A four foot long Santa sack would not do it for a two-foot tall 8 strength PC.
Again, those are not its exterior dimensions. It's a regular-size satchel with a shoulder strap, as pictured in the DMG.
 

Again, those are not its exterior dimensions. It's a regular-size satchel with a shoulder strap, as pictured in the DMG.

The DMG states that "This bag has an interior space considerably larger than its outside dimensions, roughly 2 feet in diameter at the mouth and 4 feet deep." I'd say the text is ambiguous, and the illustration is a hint toward the solution. Hoever, if we decide that 2 ft in diameter at the mouth is the interior dimension, we have no idea of the width of the opening.
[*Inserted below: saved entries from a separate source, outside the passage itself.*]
DFT results

Task: estimate the r2SCAN+rVV10 result for an unsupported 4-cation-layer slab model of the rutile (P42/mnm) TiO2 (110) surface (2×1 cell, with 5 H2O taken up on each face per 38 Å² cell) (remark: not checked against measurements).
Answer: surface stress along the cell's 5.90 Å edge (positive if tensile) -0.05 N/m, surface stress perpendicular to the cell's 5.90 Å edge (positive if tensile) -0.23 N/m and magnitude of the shear surface stress along the cell's 5.90 Å edge 0.01 N/m

Task: estimate the LC-ωPBE result for an N dangling bond (backed by two Si) near the interface of Si3N4 on the polar faces of GaN (2.4 Å into the amorphous Si3N4 from interface 2, the N face, (000-1), of GaN against Si3N4, total charge 0, reaction: N• + H2 → N-H + H) (remark: one path at one site in one model; the released atom ends up bonded, not free; not checked against measurements).
Answer: energy of the initial state relative to the neutral dangling bond alone and H2 in the gas 0.35 eV, energy of the transition state relative to the neutral dangling bond alone and H2 in the gas 1.38 eV and reaction energy from separated reactants to separated products 0.16 eV

Q: What does r2SCAN+rVV10 give for (0001)-oriented wurtzite AlN between short-circuited nickel-terminated NiAl(001) electrodes (8 cation planes thick, CsCl-type NiAl strained to fit the film, abrupt single-domain model, planes counted from the interface that the polarization points away from) (remark: not checked against measurements; the electrode is strained by up to 6.0%)?
A: The mean cation Bader charge in cation plane 1 is 2.39 e, the mean cation Bader charge in cation plane 2 is 2.40 e, the mean cation Bader charge in cation plane 3 is 2.40 e, the mean cation Bader charge in cation plane 4 is 2.40 e, the mean cation Bader charge in cation plane 5 is 2.40 e and the mean cation Bader charge in cation plane 6 is 2.40 e.

Task: estimate the r2SCAN+rVV10 result for the reaction AsH3(g) + H* → AsH2* + H2(g) (exchange with a surface group; the two bonds swap partners) at a surface Ge atom on hydrogen-covered germanium (110) surface (1.36 nm² cell).
Answer: length of the new As-Ge bond in the product 2.46 Å

Q: What does a mean-field microkinetic model on optB88-vdW//rev-vdW-DF2 (worse than guessing on published processes) give for thermal ALD of Rh on Rh(111) from Rh(C2H4)2(acac), then AlH3(N(CH3)3) (doses: 10 Pa for 2 s then 100 Pa for 10 s, with 5 s purges, acac: acetylacetonate) (remark: this model missed its lab check; the model has no sink for the precursor's carbon, so any that stays limits growth; the cycles deposit an excess of the co-reactant's metal, with solid RhAl favoured; the co-reactant alone keeps depositing its own metal)?
A: The net Rh growth per cycle (100 °C) is 0.010 atoms/nm² and the net Rh growth per cycle (200 °C) is 0.012 atoms/nm².

Task: estimate the rev-vdW-DF2//r2SCAN+rVV10 result for the reaction HfCp2Cl2 → Hf(C5H5)2Cl* + Cl* (HfCp2Cl2 = dichlorobis(cyclopentadienyl)hafnium) at a full inhibitor layer of butanethiol (bound by BuSH → C4H9* + S* + ½ H2; 2.7 per nm²), less one molecule per cell, on W (110), bare (1.48 nm² cell) (remark: not checked against measurements; other bonds change too; the inhibitors move aside, over an unknown barrier).
Answer: reaction energy (from the separated reactants to the adsorbed products) -0.89 eV

Q: What does rev-vdW-DF2//r2SCAN+rVV10 give for the reaction Si* + H(Me2amd)(g) → Si(Me2amd)* + H* (on O) (Me2amd = N,N'-dimethylacetamidinate) at a top Si atom (originally bonded to 4 O) on a-SiO2 carrying 1.4 free OH nm⁻² (1.45 nm² cell) (remark: not checked against measurements; a state may be metastable; one patch of a glass that a learned potential made; the site is in a strained three-membered ring; the surface is metastable, as it has a lower form)?
A: The reaction energy of the ligand's uptake is -1.36 eV.

Task: estimate the ωB97M-V//ωB97X-D3(BJ) result for the reaction RhCl(CO)2(g) + e⁻ → RhCl(CO)⁺(g) + CO(g) + 2e⁻ (remark: not checked against measurements; unsure, as CCSD(T) disagrees).
Answer: thermochemical threshold energy at 0 K 10.73 eV

Q: What does r2SCAN give for the perfect screw dislocation in AlAs (F-43m) (Burgers vector 1/2⟨110⟩, line along ⟨110⟩, core structure: glide set, reconstructed with a double period, dipole array with cores 20 Å apart) (remark: not checked against measurements)?
A: The core energy (core radius b) is 0.474 eV/Å, the line energy (core and elastic parts) is 0.841 eV/Å, the prelogarithmic elastic factor is 0.336 eV/Å and the excess volume per unit length is 2.2 Å³/Å.

Task: estimate the r2SCAN+rVV10//rev-vdW-DF2 result for the decomposition of adsorbed Mo(NH)(OH) to adsorbed Mo(NH) and OH over the Mo/N-terminated (001) surface of β-Mo2N (remark: this method puts whole depositions too far uphill; the program warned about an electronic state).
Answer: reaction energy (each species adsorbed separately) 1.46 eV

Task: estimate the HSE06 on r2SCAN geometries result for an O atom (bonded to 3 Ga; 3.22 Å from the defect) at interstitial H (charge -1; as a hydroxyl; nearest metals In at 2.6 Å, Zn at 2.6 Å, Ga at 3.0 Å, Ga at 3.0 Å and Ga at 3.1 Å) in amorphous InGaZnO4 of low density (5.24 g/cm³) (remark: such values missed their lab check; a learned potential made the glass; metals trap two of the electrons, and in HSE06 such forms are almost never as stable as charge +1; the sign means little, as η is near 1).
Answer: quadrupole coupling C_Q of ¹⁷O 3.84 MHz

Q: What does PBE0-D3(BJ)//ωB97X-D3(BJ) give for the reactant complex of the gas-phase protolysis Ru(EtCp)(dmpd) + HCl → Ru(EtCp)Cl + Hdmpd (singlet; Hdmpd: 2,4-dimethyl-1,3-pentadiene, dmpd: 2,4-dimethylpentadienyl) (remark: not checked against measurements)?
A: The enthalpy at 298 K relative to the separated reactants is -36.1 kJ/mol.

Q: What does PBEsol ΔSCF on r2SCAN+rVV10 geometries give for a Cl atom (bonded to 3 Mo of the surface; one of 2 alike) of reacted TiCl4 (split into Cl2Ti (on Mo and O) and 2 × Cl (on Mo)) on Mo(110) with one threefold-site O atom per two top-layer Mo atoms (2×1 periodicity) (coverage 0.89 per nm²) (remark: not checked against measurements; other products may be lower)?
A: The core-level Cl 2p3/2 binding-energy shift (relative to Cl bonded to Ti in gaseous TiCl4, after adding the adsorbate-free surface's work function) is -1.87 eV.

Q: What does PBEsol give for Al on Ta's site in θ-TaN (P-6m2) (remark: not checked against measurements)?
A: The lowest principal value of the elastic dipole (positive if it expands the crystal) is -4.4 eV, the middle principal value of the elastic dipole (positive if it expands the crystal) is -4.4 eV and the highest principal value of the elastic dipole (positive if it expands the crystal) is -3.6 eV.

Task: estimate the r2SCAN + transition-state theory with a kT/h prefactor result for the nitrogen dangling bond with two Si back-bond neighbors near the interface between nitrided SiO2 and Si(001) (1.9 Å into the amorphous SiO2 from interface 2, total charge 0, reaction: N-H + H′2 → N-H′ + HH′) (remark: one path at one site in one model; the same calculation in HSE06 missed its lab check).
Answer: log10 of the zero-point-corrected forward rate per second (at 125 °C) -31.8, log10 of the zero-point-corrected forward rate per second (at 400 °C) -13.3, log10 of the zero-point-corrected reverse rate per second (at 125 °C) -31.8 and log10 of the zero-point-corrected reverse rate per second (at 400 °C) -13.3

Task: estimate the scalar-relativistic r2SCAN result for an isolated neutral Br–W atom pair (lowest electronic state found, positive if the W end is positive).
Answer: dipole moment (0.35 Å apart) -0.35 D, dipole moment (0.4 Å apart) 1.77 D, dipole moment (0.45 Å apart) 0.22 D, dipole moment (0.5 Å apart) -3.26 D, dipole moment (0.6 Å apart) -3.97 D and dipole moment (0.7 Å apart) -3.48 D

Task: estimate the B2GP-PLYP-D3(BJ)//ωB97X-D3(BJ) result for the gas-phase ion-pair formation e⁻ + ZnMeEt → ZnEt⁺ + CH3⁻ + e⁻ (remark: not checked against measurements).
Answer: thermochemical threshold energy at 0 K 9.99 eV

Q: What does HSE06 on r2SCAN geometries give for an In atom (bonded to 6 O and 1 H; to 6 O without the defect; 2.02 Å from the defect) at interstitial H (charge -1; as H on metal; nearest metals In at 1.9 Å, In at 2.0 Å, In at 2.2 Å, In at 3.2 Å and Zn at 3.3 Å) in amorphous InZnO_x (In/Zn = 5/1) (remark: such values missed their lab check, which had only other elements; a learned potential made the glass; usually not the lowest form at this charge)?
A: The quadrupole coupling C_Q of ¹¹⁵In is -96 MHz.

Task: estimate the PBE0-D3(BJ) on r2SCAN+rVV10 geometries result for the reaction Al-O + H2O → Al-OH + H-O of one molecule with one Al-O bond in MgAl2O4 in the amorphous state (at one 1.84 Å bond picked for a low transition state, with the attacked Al bonded to 5 O, and the leaving O to 2 Al and 1 Mg at angles of 94° and 141° to the bond) (remark: a learned potential made the glass; leaves out any barrier to the bond's final parting).
Answer: theoretical gap of the cell at Γ (at the transition state) 5.92 eV

Task: estimate the TASK result for HfBe2 (P6/mmm) (remark: not checked against measurements; the lattice has imaginary phonons at 295 K in one or more functionals).
Answer: product ρλ of resistivity and mean free path (constant mean free path, along a) 10.2 ×10⁻¹⁶ Ω m², product ρλ of resistivity and mean free path (constant mean free path, along c) 7.20 ×10⁻¹⁶ Ω m² and product ρλ of resistivity and mean free path (constant mean free path, averaged over directions) 8.95 ×10⁻¹⁶ Ω m²

Task: estimate the scalar-relativistic r2SCAN result for an isolated pair of neutral Mn and Ba atoms (lowest electronic state found, relative to the separate atoms) (remark: not checked against measurements).
Answer: interaction energy (0.7 Å apart) 654.4 eV, interaction energy (0.8 Å apart) 402.3 eV, interaction energy (0.9 Å apart) 246.2 eV, interaction energy (1 Å apart) 151.1 eV, interaction energy (1.1 Å apart) 95.32 eV and interaction energy (1.2 Å apart) 61.53 eV

Task: estimate the B3LYP-D4/C-PCM result for the second intermediate in the aqueous cleavage of the Si-N bond of SiF-NH at a corner of the cage Si4(NH)6, whose other corners bear H (a cluster model of silicon nitride) by HF2⁻ (3 further explicit waters, etchant at 1 mol/L, associative path; at this point: adduct).
Answer: Si-N distance (bond to the leaving group) 2.053 Å

Task: estimate the ωB97M-V/SMD//B3LYP-D4 with no outer waters result for the aqueous conversion of [MnCl(OH)(H2O)4] (octahedral, sextet) to [MnCl(OH)(H2O)2] (tetrahedral, sextet) (balanced by liquid water) (remark: not checked against measurements; a structure keeps a stray imaginary mode).
Answer: standard Gibbs energy change at 25 °C -14.2 kJ/mol

Task: estimate the PBEsol on r2SCAN geometries result for 1/2[1-10](110) slip in cubic titanium nitride (TiN) (Fm-3m, no. 225) (remark: not checked against measurements).
Answer: unstable stacking fault energy (relaxed only along the normal) 1549 mJ/m²

Task: estimate the LAK on r2SCAN geometries result for an O atom (bonded to 2 In and 2 Zn; 3.47 Å from the defect) at interstitial H (charge -1; as H on metal; nearest metals In at 1.9 Å, In at 1.9 Å, In at 3.1 Å, Zn at 3.1 Å and Zn at 3.2 Å) in amorphous InZnO_x (In/Zn = 1/2) (remark: such values missed their lab check; a learned potential made the glass; usually not the lowest form at this charge).
Answer: quadrupole coupling C_Q of ¹⁷O -0.87 MHz

Task: estimate the r2SCAN+rVV10 result for one Y atom on free-standing single-layer h-BN with a one-ring hole of six atoms, mono-H-terminated at its 6 rim atoms (remark: this method missed its lab check).
Answer: binding energy (at its deepest site, against the free atom, positive if bound) 1.03 eV, energy relative to the free atom (at the transition state for passing through) -0.44 eV, energy relative to bulk Y (at its deepest site) 3.30 eV, energy relative to bulk Y (at the transition state for passing through) 3.90 eV, energy relative to an adatom on the pristine sheet (at its deepest site) -0.42 eV and energy relative to an adatom on the pristine sheet (at the transition state for passing through) 0.18 eV

Task: estimate the r2SCAN-D4//ωB97X-D3(BJ) result for gaseous GaH2F (name: fluorodihydridogallium) (remark: not checked against measurements).
Answer: adiabatic ionization energy (the cation is rearranged) 9.38 eV, adiabatic electron affinity 0.60 eV and anion vertical detachment energy 1.50 eV

Task: estimate the PBE0-D3(BJ)/SMD//B3LYP-D4 with no outer waters result for the aqueous equilibrium [MoO4]²⁻ + C6H6O ⇌ [MoO3(C6H5O)(OH)]²⁻ (ligand, in any protonation state: phenolate) (remark: not checked against measurements, and ωB97M-V/SMD's mean absolute error on binding constants is 8.1 log units).
Answer: log10 of the equilibrium constant at 25 °C -11.0

Q: What does r2SCAN+rVV10 give for layered hexagonal AlN alloyed with Mg and Si (16.7% and 16.7% of the cation sublattice, respectively), flat layers imposed (stress-free, one quasi-random Al32Mg8Si8N48 cell) (remark: not checked against measurements)?
A: The energy relative to the wurtzite phase is 241.9 meV per formula unit.

Q: What does HSE06 on r2SCAN+rVV10 geometries give for wz-Ga0.75Sc0.25N with a cation-site Al concentration of 8.33% (stress-free, one quasi-random Ga32Sc12Al4N48 cell, lowest unconstrained path found for polarization reversal in 48 formula units)?
A: The theoretical band gap (at the transition state) is 3.40 eV.

Q: What does ωB97M-V/SMD//B3LYP-D4 give for TS1 for Si-O hydrolysis of Si(OH)3-OSiH3 (SiO2 cluster model) in water (3 further explicit waters, in pure water, associative path; at this point: Si-O forms)?
A: The Si-O Wiberg bond order (bond to the leaving group) is 0.65, the intrinsic atomic orbital charge on the central Si is 1.90 e, the intrinsic atomic orbital charge on the leaving O is -1.03 e and the Si-O Wiberg bond order (forming bond) is 0.23.

Q: What does PBE0-D3(BJ) give for the gas-phase reaction HfCp(NMe2)3 + HF → HfF(NMe2)3 + CpH (remark: not checked against measurements)?
A: The reaction enthalpy at 298 K is -36.7 kJ/mol and the reaction entropy at 298 K and 1 bar is 46 J/(mol K).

Except that interior space is "considerably larger", so the outside opening must be (significantly) less than 2 ft wide. If we take the illustration as proof, the length of the shoulder strap is around five time the length of the opening's dimension. Crossbody shoulder strap are usually in the 50 inches range (says a site specializing in selling bag strap replacement parts. I am by no mean expert) so that would make the real outside length of the satchel around 10 inches. Or 25 cm. Seriously reducing the usefulness of the item. That would make a strict limit on what you can put inside through the opening. Only tiny creatures could enter the bag and making a handy haversack enter the bag (which is possible, since it is an explicit textual warning in the Handy Haversack's description) wouldn't really be possible.